Try it:
Use the passage about the pasta dinner to answer these short questions.
(a) In what was the cut up zucchini simmered?
(b) What was John washing while pasta was thrown at his open mouth?
(c) According to the words of Sir Winston, what must the statesman who yields to war fever realize he is no longer the master of once the signal is given?

Exercise passage:
———

The most fun thing ever in the world today was after dinner (which was a tremendous and sumptous feast of pasta and meat, with new ingenious ideas from me. simmered some cut up zucchini in olive oil, garlic, and ground pepper, and took them out to put to the side; kneaded paprika, parsley, salt, pepper, and lots of cut up chili peppers into a lot of ground beef; onions and more pepper into the olive oil to change color, adding more chilis at intervals (so the strong flavor gets into each stage of the cooking, and gets refreshed instead of steaming off); added meat, stirred in onions and chilis; added more spices, some Thyme (but not too much - I mean, who has any Thyme to spare these days?), oregano, pinch of basil, more parsley; brown meat with onions and chilis, add zucchini again, pour on base sauce from a jar (I know, lame, but it's cost effective for us); and voila! Pasta Sauce! It was splendid and filling, and all the right kinds of gentle spicy, and we ate like kings.). So after our kingly feast, during cleanup, i had packed all the leftover sauce and pasta into our tupperware, and still had handfulls of pasta leftover that wouldn't fit. So I started throwing them at John. We didn't get into a pasta war, instead, he stood there washing dishes with his head turned to the side and facing me, as I threw piece after piece of curly fuculli at his open mouth, and missed every single time. We must have been at it for a half an hour, first chuckling, then giggling, and finally laughing so hard I damn near had an athsma attack. It must have been sixty pieces of pasta, all missed. I hit him in the eye enough times that he thought I was aiming for it. Pasta got stuck to his neck and the back, the BACK mind you, of his shirt. Pasta on the forehead, in the dishes he was washing, in his collar, in his nose, on the wall behind him, and all all over the floor. And the whole time, John, implacable and unperterbed, letting me have try after failed laughing try, with his mouth gaping wide open. Highsterical.

Advising our pigheaded political leaders, those men dragging us heavily towards doom as surely as a weighted chain will haul a drowning man to the Locker, Sir Winston says: "Never, never, never believe any war will be smooth and easy, or that anyone who embarks on the strange voyage can measure the tides and hurricanes he will encounter. The statesman who yields to war fever must realize that once the signal is given, he is no longer the master of policy but the slave of unforeseeable and uncontrollable events."

———

Excerpted data:
Crystal & Symmetry & Theory & Compression modulus [GPa] \\
\hline
PtInSb$_4$ & P2/m & ML-r²SCAN & 66 \\
Sb$_8$PdO$_8$Br$_{12}$ & C2/m & ML-r2SCAN+rVV10 & 24.9 \\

CeO2(111)–Ga(010) interface by ML-r2SCAN+rVV10 (remark: this method failed a lab check) → reversible work per unit area to separate the interface into two free surfaces 1.21 J/m²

———

Solution for this problem:
(a) It was simmered in olive oil, garlic, and ground pepper.
(b) He was washing dishes.
(c) He is no longer the master of policy.